The 100th anniversary will have children’s activities such as face painting and a clown, as well as musical entertainment during the day by Steve Palmer and Bob Evans. There will be a food concession with homemade bakery items. Beverage gardens will be open from noon to 6 p.m.
There will be a number of hands-on activities for people to try as well, including a spinning wheel, pottery, rope making and bricklaying. There will also be demonstrations like the blacksmith and other heritage events.
“We’re trying to make our 100th anniversary special by adding to what we normally do here each year and that includes continuation of the Lil’ Jigger ride onto a hay wagon and a tour of the village of Claybank,” said Maier. “There would be narration there as well.”
Historic machinery will be up and running and former employees will be on site. “They will tell stories on what it was like to work here and show you how the machines work and stuff like that,” said Maier. “You can go up to the Massold Clay Canyons and hike around there during the day if you like.”
Until 1989, the plant was a manufacturing brick plant.
“We manufactured refractory brick, which is high-heat brick so it’s a very specialized kind of brick. It’s used in places with high heat, like say the launch pads in Cape Canaveral used our brick because of the testing base and the blasting of the launch pads there,” said Maier.
“They used our brick in the fire boxes of locomotives and all kinds of high-heat situations and … the Chateau Frontenac in Quebec City, the main tower, is made out of our brick.
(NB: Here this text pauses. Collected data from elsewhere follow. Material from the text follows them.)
Task: estimate the ML-DFT-r2SCAN result for the a-HfO2–largely disordered SrZr interface (remark: a learned potential made the glass; this method failed a lab check).
Answer: effective work function 3.29 eV

Task: estimate the ML-HSE06 + SOC result for Ge/In0.375Al0.0625Ga0.5625As0.125P0.875 on Ge(110) (remark: this method failed a lab check).
Answer: electron barrier from the first layer into the second 0.25 eV

Task: estimate the ML-r²SCAN with HSE06 band edges result for a Mo2B/InGaP2 (110) Schottky contact (remark: this method failed a lab check).
Answer: electron barrier 0.71 eV

Task: estimate the ML-DFT-r2SCAN result for a neutral Hf vacancy (VHf) in hafnium diarsenide (C2/m) (in the hafnium-rich limit).
Answer: defect formation energy 4.18 eV

Q: What does ML-DFT-r2SCAN give for Ca2La3Sb3O14 (R-3m)?
A: The mean electron mass is 0.46 electron masses.

Q: What does ML-r²SCAN+rVV10 with HSE06 band edges give for I41md NbAs(001) on R-3c Al2O3(0001), fit 4 (remark: this method failed a lab check)?
A: The electron barrier is 3.64 eV.

Q: What does ML-r²SCAN+rVV10 give for a neutral Sc vacancy (VSc) in scandium bismuth sulfide (ScBi3S6) (P21/m) (in the scandium-rich limit)?
A: The defect formation energy is 7.03 eV.

Task: estimate the ML-DFT-r2SCAN result for Ti2VTa intermetallic (P4/mmm).
Answer: bulk modulus 126 GPa

Task: estimate the ML-DFT-r2SCAN result for Ca7Ti2Be4BN11 (P-4m2).
Answer: energy of formation -1.34 eV per atom

Q: What does ML-r²SCAN+rVV10 give for the (011) surface of Nb2Al3 (Pmmn)?
A: The work function is 4.37 eV.

Q: What does ML-r²SCAN+rVV10 with HSE06 band edges give for La2Hf2O7 (110) with a HfB12 (110) overlayer (remark: this method failed a lab check)?
A: The electron barrier is 2.01 eV.

Q: What does ML-DFT-r2SCAN give for PbY4Ti4O15 (P-3c1)?
A: The electronic permittivity is 5.69.

Task: estimate the ML-DFT-HSE06 result for Fe2Cr(SO4)3 (R-3c).
Answer: predicted band gap 2.27 eV

Task: estimate the ML-r²SCAN+rVV10 with HSE06 band edges result for the La4Ti3O12 (10-14)/YN (100) heterointerface, fit 2.
Answer: valence offset (film less substrate) -2.53 eV

Task: estimate the ML-DFT-r2SCAN result for Sc2Ru3Sn intermetallic (Cmmm).
Answer: shear modulus 80 GPa

Task: estimate the ML-DFT-HSE06 result for substitutional Mo on the vanadium site (Mo_{V}) in bismuth orthovanadate (I41/amd) (remark: further charges may be stable).
Answer: transition level above valence band (+1/0) 3.08 eV

Q: What does ML-r²SCAN+rVV10 give for Ir2I3Br3 (Cmc21)?
A: The mean electron mass is 1.44 electron masses.

Q: What does ML-DFT-r2SCAN give for amorphous Fe55Nb26B13W6 (remark: a learned potential made the glass; the modulus is about 15% above a fully relaxed glass's)?
A: The Young's modulus is 153 GPa.

Task: estimate the ML-r²SCAN+rVV10 result for tantalum zirconium titanium oxide glass (Ta0.87Zr0.09Ti0.04O2.435) (remark: a learned potential made the glass).
Answer: formation energy -3.09 eV/atom

Task: estimate the ML-DFT-HSE06 result for barium strontium titanium nitride (Ba2Sr2TiN4) (R3).
Answer: predicted band gap 2.16 eV

Task: estimate the ML-DD-RSH-CAM result for a H interstitial defect (H_{i}) in potassium tellurate(IV) (P-3) (remark: further charges may be stable).
Answer: transition level above valence band (0/-1) 5.01 eV

Q: What does ML-DFT-r2SCAN give for Pu2TeCl2 (R-3m)?
A: The predicted band gap is 0.00 eV.

Q: What does ML-r²SCAN+U give for Sr2AgNi2V3O12 (Pmm2)?
A: The bulk modulus is 98 GPa.

Task: estimate the ML model of the study of adsorption in HSE06+D4 (starting from r²SCAN+rVV10's structures) result for the (010) face of gold vanadium telluride (AuV2Te3) (Immm).
Answer: adsorption energy of CO by HSE06+D4 -0.71 eV

Q: What does ML-HSE06 + SOC give for the InAs1−xPx (x = 0.5)/InP heterojunction, (110) orientation, at the in-plane lattice constant of GaSb (remark: this method failed a lab check)?
A: The electron barrier from the first layer into the second is 0.13 eV.

Q: What does ML-DFT-r2SCAN give for DyZr6In3SbPd4 (C2)?
A: The bulk modulus is 116 GPa.

Task: estimate the ML-DFT-HSE06 result for Ga6O2N (Pnnm).
Answer: predicted band gap 0.00 eV

Task: estimate the ML-DFT-r2SCAN result for Mg3OS2(103) surface (Immm) (from the bulk band edges).
Answer: ionization potential 5.24 eV

Q: What does ML-DFT-HSE06 give for Mg16Se13Te3 (P63/mmc)?
A: The predicted band gap is 2.19 eV.

Task: estimate the ML-r²SCAN with HSE06's shift result for ZrHfON glass (23.8 at.% Zr, 14.6 at.% Hf, 30.8 at.% O and 30.8 at.% N) (remark: a learned potential made the glass; this method failed a lab check).
Answer: predicted Tauc gap 3.03 eV

Q: What does ML-DD-RSH-CAM give for a Li vacancy (VLi) in LiGeGaO4 (I-4) (remark: further charges may be stable)?
A: The transition level above valence band (+1/0) is 1.78 eV.

Task: estimate the ML-DFT-r2SCAN result for an AuSn/ZnS (001) Schottky contact.
Answer: interface energy 0.74 J/m²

Crystal & Method & Remark & Valence band step from the second layer to the first layer [eV] \\
\hline
interface of β-Al$_x$In$_{1-x}$GaO$_3$ (x = 0.5) with β-Al$_x$In$_{1-x}$GaO$_3$ (x = 0.75), strained to β-Ga$_2$O$_3$ (010) & an ML model of a dielectric-dependent hybrid with spin–orbit coupling & this method failed a lab check & 0.2 \\
interface of NaTa$_x$Sb$_{1-x}$O$_3$ (x = 0.25) with PbTiO$_3$, strained to BaZr$_{0.75}$Sn$_{0.25}$O$_3$ (001) & an ML model of a dielectric-dependent hybrid with spin–orbit coupling & this method failed a lab check & -1.2 \\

Machine-learning estimates:

Formula & Functional & Work of adhesion W_adh for rigid separation [J m⁻²] \\
\hline
1L ZrNCl supported on ZrSiSe & ML-r2SCAN+rVV10 & 0.23 \\
1L SnS₂ supported on Ti₂CCl₂ & ML-r2SCAN+rVV10 & 0.23 \\
1L MoSe₂ supported on VSe₂ & ML-r2SCAN+rVV10 & 0.32 \\
monolayer SnS2 on Rh(100) & ML-r2SCAN+rVV10 & 5.81 \\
Cu2O(SeO3) (space group C2/m, No. 12)
functional: ML-r2SCAN+U
predicted band gap: 1.5 eV

MgZnNi4O8 (space group C2/m, No. 12)
functional: ML-HSE06
high-frequency relative permittivity: 5.5

Re (space group P63/mmc, No. 194), dilute Cu impurity
functional: ML-r2SCAN
enthalpy of solution from the pure element: 0.7 eV

EuClBr (space group Pnma, No. 62)
functional: ML-r2SCAN+rVV10 and HSE06
high-frequency relative permittivity: 3.7

Si0.67B0.2P0.13Ox glass
functional: ML-r2SCAN+rVV10
remark: a learned potential made the glass
mass density (ρ): 2.2 g cm⁻³

MgB2 on AlGaN2(000-1)
functional: ML-r2SCAN with HSE06 band edges
remark: this method failed a lab check
n-type Schottky barrier: 1.1 eV

LiVB3 (space group R-3m, No. 166)
functional: ML-r2SCAN
ωp: 2.9 eV

Ba7Ge8Se10S15 (space group Imm2, No. 44)
functional: ML-r2SCAN
mean κ_lat at 300 K with no phonon–isotope scattering (r2SCAN phonon BTE): 0.5 W m-1 K-1

Nb(SO4)2·2H2O (space group P-1, No. 2)
functional: ML-r2SCAN+U+rVV10
hole effective mass: 11 mₑ

CaSr3Te4 (space group Pm-3m, No. 221)
functional: ML-HSE06
predicted band gap: 2.4 eV

Ag(001)/wolframite-structured InTaO4(010)
functional: ML-r2SCAN+rVV10 with HSE06 band edges
n-type Schottky barrier: 2.1 eV

Dy2InSe (space group P63/mmc, No. 194)
functional: ML-r2SCAN
ωp: 3.4 eV

NdMn2O5 (space group P63/m, No. 176), (11-20) facet, from the bulk band edges
functional: ML-HSE06
remark: 4f levels left out
valence band maximum below the vacuum level: 6.7 eV

Ag3PtF7 (space group Cm)
functional: ML-r2SCAN
electron effective mass: 0.9 mₑ

H2Pb3IBrCl2O3 (space group P21/c), N on O's site, in the growth that favours it most
functional: ML-r2SCAN+rVV10 with HSE06 band edges
remark: further charges may be stable
defect formation energy E^f for a mid-gap Fermi level: 2.5 eV

HfPt3/CdSe(0001) interface
functional: ML-r2SCAN
interfacial energy γ: 1.2 J/m2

So it’s a very unique colour.”
The brick came in dark and light colours. Any buildings with geometric patterns on the bricks come from Claybank, including many buildings in Moose Jaw and Regina.
For instance, in Moose Jaw, the Mae Wilson Theatre is made of Claybank brick.
Admission for the 100th celebration and heritage day is $10 per person or $25 for families living under the same roof.
Any families who pay the $25 admission will receive a free 2014 membership, allowing anyone to come back to the site free of charge to go hiking or any other activities. It will also include the plant’s yearly newsletter.
Kids aged six years and under are free. Once admission is paid, everything else is free.